Main characteristics of the late Victorian Period
The Late Victorian Period is set from 1870 to 1901, the year of Queen Victoria’s death. This period is characterized by a loss of values and a general sense of crisis and disillusion. The scientific discoveries shown at the Great Exhibition in 1851 stopped although they had already generate a deep instability in people’s minds. What is more, the Aesthetic movement becomes widespread because it reflects the frustration and uncertainty of the artist. This movement is synthesized in the famous motto “Art for Art’s sake”. One of the major exponents of this period is Oscar Wilde.
The “Art for Art’s sake” motto
It is a moral and aesthetic imperative. This movement believed that only “Art as the cult of Beauty” could prevent the murder of the soul. But Beauty has nothing to do with morality; there is no message to convey, the writer doesn’t want to communicate anything. Art is pretty useless, it goes against Utilitarianism.

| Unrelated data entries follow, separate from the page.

[DFT (r2SCAN)] UAl₃C₃ (P6₃/mmc, hexagonal): formation energy = -0.3 eV per atom
[DFT (r2SCAN)] infinite-layer CaCuO₂: formation energy = -2.0 eV per atom
[DFT (r2SCAN)] Na₃Ba₂N (P3̄m1, trigonal): formation energy = -0.3 eV per atom
[DFT-PBE] YNb₃O₆ (P6̄2m, hexagonal): formation energy = -2.7 eV per atom
[r²SCAN+rVV10] BaIn₂Se₄ (Pnma, orthorhombic): formation energy = -1.2 eV per atom
[DFT (r2SCAN)] Cu₂Al₃TaS₈ (R3̄m, rhombohedral): formation energy = -1.0 eV per atom
[r²SCAN+rVV10] YVO₄ (I4₁/amd, tetragonal): formation energy = -3.3 eV per atom
[rev-vdW-DF2] GaTeCl (Pnnm, orthorhombic): formation energy = -0.8 eV per atom
[r²SCAN+rVV10] In2TeCl6 (Fm-3m): formation energy = -0.9 eV per atom
[DFT (r2SCAN)] PrTiN₂ (Pmmn, orthorhombic): formation energy = -1.7 eV per atom
[rev-vdW-DF2] LaBiSe (P4/nmm): formation energy = -1.5 eV per atom
[hybrid DFT (HSE06)] CsNaSiF₆ (F4̄3m, cubic): formation energy = -3.2 eV per atom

DFT results

crystal, case, method, remark, C_Q (e²qQ/h) of ¹⁷O [MHz]
amorphous InGaZnO4 quenched at 270 K/ps, "O atom (bonded to 1 In and 3 Zn; 3.17 Å from the defect) at an O vacancy holding one H (charge +1; as H on metal; the missing O was bonded to 2 In and 1 Ga; nearest metals Ga at 1.9 Å, In at 2.3 Å, In at 2.6 Å, Zn at 2.8 Å and In at 3.1 Å)", LAK on r2SCAN geometries, "such values missed their lab check; a learned potential made the glass; the sign means little, as η is near 1", -2.33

First-principles data

[GGA-PBEsol] Ba3GeSe4 (P4/mmm), on the lattice of Ba3GeS4: strong-absorption onset (α = 10 μm⁻¹) = 1.434 eV, optical reflectance for 589 nm light = 39.66 %, refractive index at 589 nm = 3.351, optical extinction coefficient at a wavelength of 589 nm = 1.812, refractive index at 193 nm = 2.141, optical extinction coefficient at a wavelength of 193 nm = 1.892
[GGA-PBEsol] SrBaAs2O6 (Cm): strong-absorption onset (α = 10 μm⁻¹) = 1.872 eV, optical reflectance for 589 nm light = 27.22 %, refractive index at 589 nm = 2.970, optical extinction coefficient at a wavelength of 589 nm = 0.750, refractive index at 193 nm = 2.400, optical extinction coefficient at a wavelength of 193 nm = 0.703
Simulation summary

We ran HSE06@PBE on chalcopyrite GaAgS2 (110) [I-42d] (4.0 Å film) and found that its calculated Eg is 3.57 eV. In the lab, bulk GaAgS2 (I-42d) shows a band gap of 2.75 eV (298 K). When the (110) surface of SiO2 [C2221] (12.9 Å film) is calculated with r2SCAN, the calculated Eg is 2.92 eV. In experiments on bulk SiO2 (α-quartz, P3121), the band gap is 8.9 eV. We ran PBEsol on monoclinic ordered In0.5Ga0.1Al0.4P [Pm] and found that its calculated Eg is 1.18 eV. In the lab, In0.5Ga0.1Al0.4P (alloy, F-43m) shows a smallest direct gap of 2.38 eV (film, 300 K, contactless electroreflectance). When a two-dimensional (2D) nanosheet of rhombohedral InSe [R3m] (2 layers) is calculated with LDA, the calculated Eg is 0.91 eV. When InSe (R3m) is measured, the band gap is 1.39 eV (nanostructure, 7 layers, 300 K, Photoluminescence). When a sheet of GaS [P-6m2] (1 layer) is calculated with HSE06@PBE, the calculated Eg is 3.33 eV. When GaS (beta-GaS, hexagonal layered, P63/mmc) is measured, the band gap is 2.44 eV (few layers, 10.3 nm, spectroscopic imaging ellipsometry). We ran HSE03 on cubic Al3BAs4 [P-43m] and found that its calculated Eg is 1.07 eV. We ran HSE06@PBE on rhombohedral KAsF6 [R-3] and found that its calculated Eg is 7.99 eV. When the (10-10) surface of ScInN2 [R-3m] (3.8 Å film) is calculated with PBEsol, the calculated Eg is 0.41 eV. We ran HSE06@PBE on tetragonal Al4As3Bi [P-4m2] and found that its calculated Eg is 1.17 eV. When orthorhombic ordered Hg0.5Zn0.5F2 (100) [Cmmm] (14.0 Å film) is calculated with PBE0@PBE, the calculated Eg is 4.31 eV. We ran r2SCAN on orthorhombic Na2SeO4 [Fddd] and found that its calculated Eg is 4.28 eV. When triclinic Pt4Pd2La9 [P1] is calculated with r2SCAN, the calculated Eg is 0.00 eV. When the (110) surface of zinc-blende AlP [F-43m] (11.7 Å film) is calculated with HSE06, the calculated Eg is 2.00 eV. In the lab, bulk AlP (zincblende, F-43m) shows a band gap of 2.45 eV (298 K, indirect). When a two-dimensional (2D) nanosheet of 4H-SnS2 (1 layer) is calculated with revPBE+D3(BJ), the calculated Eg is 1.55 eV. Experiment gives bulk SnS2 (4-layer polytype, P63mc) a band gap of 2.22 eV (optical absorption). When a two-dimensional (2D) nanosheet of BiAs2Sb3Se4Te5 is calculated with vdW-DF-C09, the calculated Eg is 0.53 eV. When monoclinic CoFeSi4 [C2/m] is calculated with WC, the calculated Eg is 0.00 eV. We ran r2SCAN on trigonal ordered Hg0.5Zn0.5Se0.5Te0.5 (11-20) [P3m1] (4.3 Å film) and found that its calculated Eg is 2.41 eV. We ran PBEsol on monoclinic Cu2GeS3 (010) (11.1 Å film) and found that its calculated Eg is 0.46 eV. When bulk Cu2GeS3 (Cc) is measured, the band gap is 1.59 eV (exciton photoluminescence). When a two-dimensional (2D) nanosheet of rhombohedral Sb2Se2Te [R3m] (2 layers) is calculated with PBE+D3(BJ), the calculated Eg is 0.35 eV. We ran RPBE on the (010) surface of Ga2Al2P3As [Cm] (9.8 Å film) and found that its calculated Eg is 1.63 eV. When tetragonal Ga3As2Sb (100) [I-4m2] (8.2 Å film) is calculated with PBE+D3(BJ), the calculated Eg is 0.67 eV. We ran PBE0 on trigonal ordered Hg0.5Zn0.5Se [P3m1] and found that its calculated Eg is 1.44 eV. When the (11-20) surface of Al4AsSb3 [R3m] (8.5 Å film) is calculated with PBE+D3(BJ), the calculated Eg is 0.87 eV. When a two-dimensional (2D) nanosheet of monoclinic BiSb3Te6 [Pm] (1 layer) is calculated with HSE06, the calculated Eg is 1.12 eV. Experimentally, bulk BiSb3Te6 (alloy, R-3m) has a band gap of 0.17 eV (FTIR absorption edge).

The dandy is a person who lives on Beauty and makes his life a work of art. He is a bourgeois artist who, in spite of his uneasiness, remains a member of his class. He is often rejected by people who judge him weird because of his ambiguity. The Wildean dandy is an aristocrat whose elegance is a symbol of the superiority of the spirit. Since life was meant for pleasure, and pleasure was an indulgence in beauty, beautiful clothes and talks, delicious food and handsome boys became the main interests of Oscar Wilde who is a typical example of a dandy.